Multivariate Modelling of Density, Strength and Stiffness from near Infrared Spectra for Mature, Juvenile and Pith Wood of Longleaf Pine (Pinus Palustris)

Abstract

In manufacturing, monitoring the mechanical properties of wood with near infrared spectroscopy (NIR) is an attractive alternative to more conventional methods. However, no attention has been given to see if models differ between juvenile and mature wood. Additionally, it would be convenient if multiple linear regression (MLR) could perform well in the place of more complicated multivariate models. Therefore, the purpose of this paper was to model the strength, stiffness and density of mature and juvenile longleaf pine to NIR spectra with MLR and principal component regression (PCR). MLR performed almost as well as PCR when predicting density, modulus of rupture (MOR) and modulus of elasticity (MOE). Choosing wavelengths associated with wood chemistry and developing principal components gave better predictive models (PCR2) than when all NIR wavelengths were used (PCR1). Models developed from mature wood did not predict wood properties from juvenile wood adequately, suggesting that separate models are needed. However, for density prediction, the area under the spectral curve appeared to be insensitive to mature and juvenile wood differences.
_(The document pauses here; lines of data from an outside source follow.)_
Machine-learning estimates, not calculations

crystal	symmetry	system	theory	result
silicon	-	single Cl interstitial and interstitial Ni side by side	estimated HSE06	binding energy (positive if they attract) (Cl_i(0) + Ni_i(0) → Cl_i–Ni_i(0)) 0.32 eV
monoclinic HfO2	P21/c	Li on Hf's site next to interstitial O	ML-predicted HSE06	binding energy (positive if they attract) (between neutral defects) 1.75 eV
alpha-quartz SiO2	P3221	Zr_Si-Be_i pair	surrogate HSE06	binding energy of the pair in charge state +1 1.15 eV
rutile titanium dioxide	P4_2/mnm, No. 136	defect pair of a vanadium interstitial defect and a substitutional tin impurity at the titanium site	ML-HSE06 hybrid DFT	pairing energy for neutral defects (positive if bound) 0.02 eV
theta-Al2O3	C2/m	complex of H at an interstitial site and As substituting for O at nearest-neighbour separation	estimated HSE06	pair binding energy for a Fermi level at the conduction band's bottom -0.31 eV
InGaZnO4	P2/m	interstitial F next to interstitial Fe, an ordered alloy	ML-HSE06	binding energy (positive if they attract) (Fermi level at the conduction band's bottom) 0.68 eV
SiGe, ordered as zinc blende (the real alloy is random)	-	first-neighbour pair formed by In on the Si sublattice and In substituting for Ge	ML-predicted HSE06	binding energy at E_F = the conduction band's bottom -0.51 eV
4H-SiC	-	complex of a Be atom occupying a Si site and substitutional Sn on the Si sublattice	ML-HSE06	binding energy (Fermi level at mid-gap) 0.07 eV
wurtzite ZnO	-	C_Zn-Cu_i complex	ML-HSE06	neutral-state association energy 1.42 eV
C	Fd-3m	Lu in place of one C atom paired with a Sb_C substitution	ML-predicted HSE06	binding energy (positive if they attract) (Lu_C(0) + Sb_C(+1) → Lu_C–Sb_C(+1)) 1.28 eV
rutile GeO2	-	C interstitial next to interstitial Cr	ML-predicted HSE06	binding energy (positive if they attract) (C_i(+1) + Cr_i(+1) → C_i–Cr_i(+2)) 1.3 eV
wurtzite AlN	-	Fe atom occupying an Al site next to substitutional Zn on the Al sublattice	ML-estimated HSE06	binding energy of the complex formed via Fe_Al(0) + Zn_Al(0) → Fe_Al–Zn_Al(0) 0.34 eV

Estimates for ideal, clean interfaces

[ML-r2SCAN+rVV10] Ba₂Nb₅O₉(001) (P4/mmm) grown on HfRu(100) (Pm3̄m): work of separation = 2.4 J/m²
[ML-r2SCAN+rVV10] Pm-3m BaNbO3(110) on I-42d CuGaSe2(101) (remark: this method failed a lab check: work of separation): work of separation = 0.9 J/m²
[ML-r2SCAN+rVV10] Li(110) (Im3̄m) grown on ZnV₂O₆(101̄) (C2/m) (remark: this method failed a lab check: work of separation): work of separation = 2.8 J/m²
[ML-r2SCAN+rVV10] ZrMo₂(100) (Fd3̄m) grown on PtSi(100) (Pnma): work of separation = 4.3 J/m²
[ML-r2SCAN+rVV10] Fm-3m LaMg3(100) on Cmcm ZrSi(111): work of separation = 1.9 J/m²
[ML-r2SCAN+rVV10] Cu₃Sn(021) (Pmmn) grown on YGa₂(101̄1) (P6/mmm): work of separation = 2.2 J/m²
[ML-r2SCAN+rVV10] La₂O₂S(0001) (P3̄m1) grown on BaTe(100) (Fm3̄m): work of separation = 0.6 J/m²
[ML-r2SCAN+rVV10] Sc₃InN(100) (Pm3̄m) grown on SmSF(001) (P4/nmm) (remark: this method failed a lab check: work of separation): work of separation = 1.9 J/m²
[ML-r2SCAN+rVV10] Ag(100) (Fm3̄m) grown on Ni₂B(110) (I4/mcm): work of separation = 2.8 J/m²
[ML-r2SCAN+rVV10] Au(100) (Fm3̄m) grown on Ti₅Te₄(100) (I4/m): work of separation = 1.2 J/m²
[ML-r2SCAN+rVV10] Re(0001)–rhenium diboride-type ReB₂(112̄0) interface (remark: this method has passed no lab check, and failed one on pairs that react): work of separation = 5.5 J/m²
[ML-r2SCAN+rVV10] CdP₂(010) (Pna2₁) grown on TeO₃(011̄2) (R3̄c): work of separation = 2.2 J/m²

Five of the six wavelengths associated with MOE were also associated with MOR, perhaps accounting for how MOE and MOR might be related. For pith wood, MOE and MOR were poorly related to NIR spectra, while density was strongly correlated. This inability to predict mechanical properties in the pith-wood zone warrants attention for those manufacturers interested in using near infrared to stress rate lumber within a mill.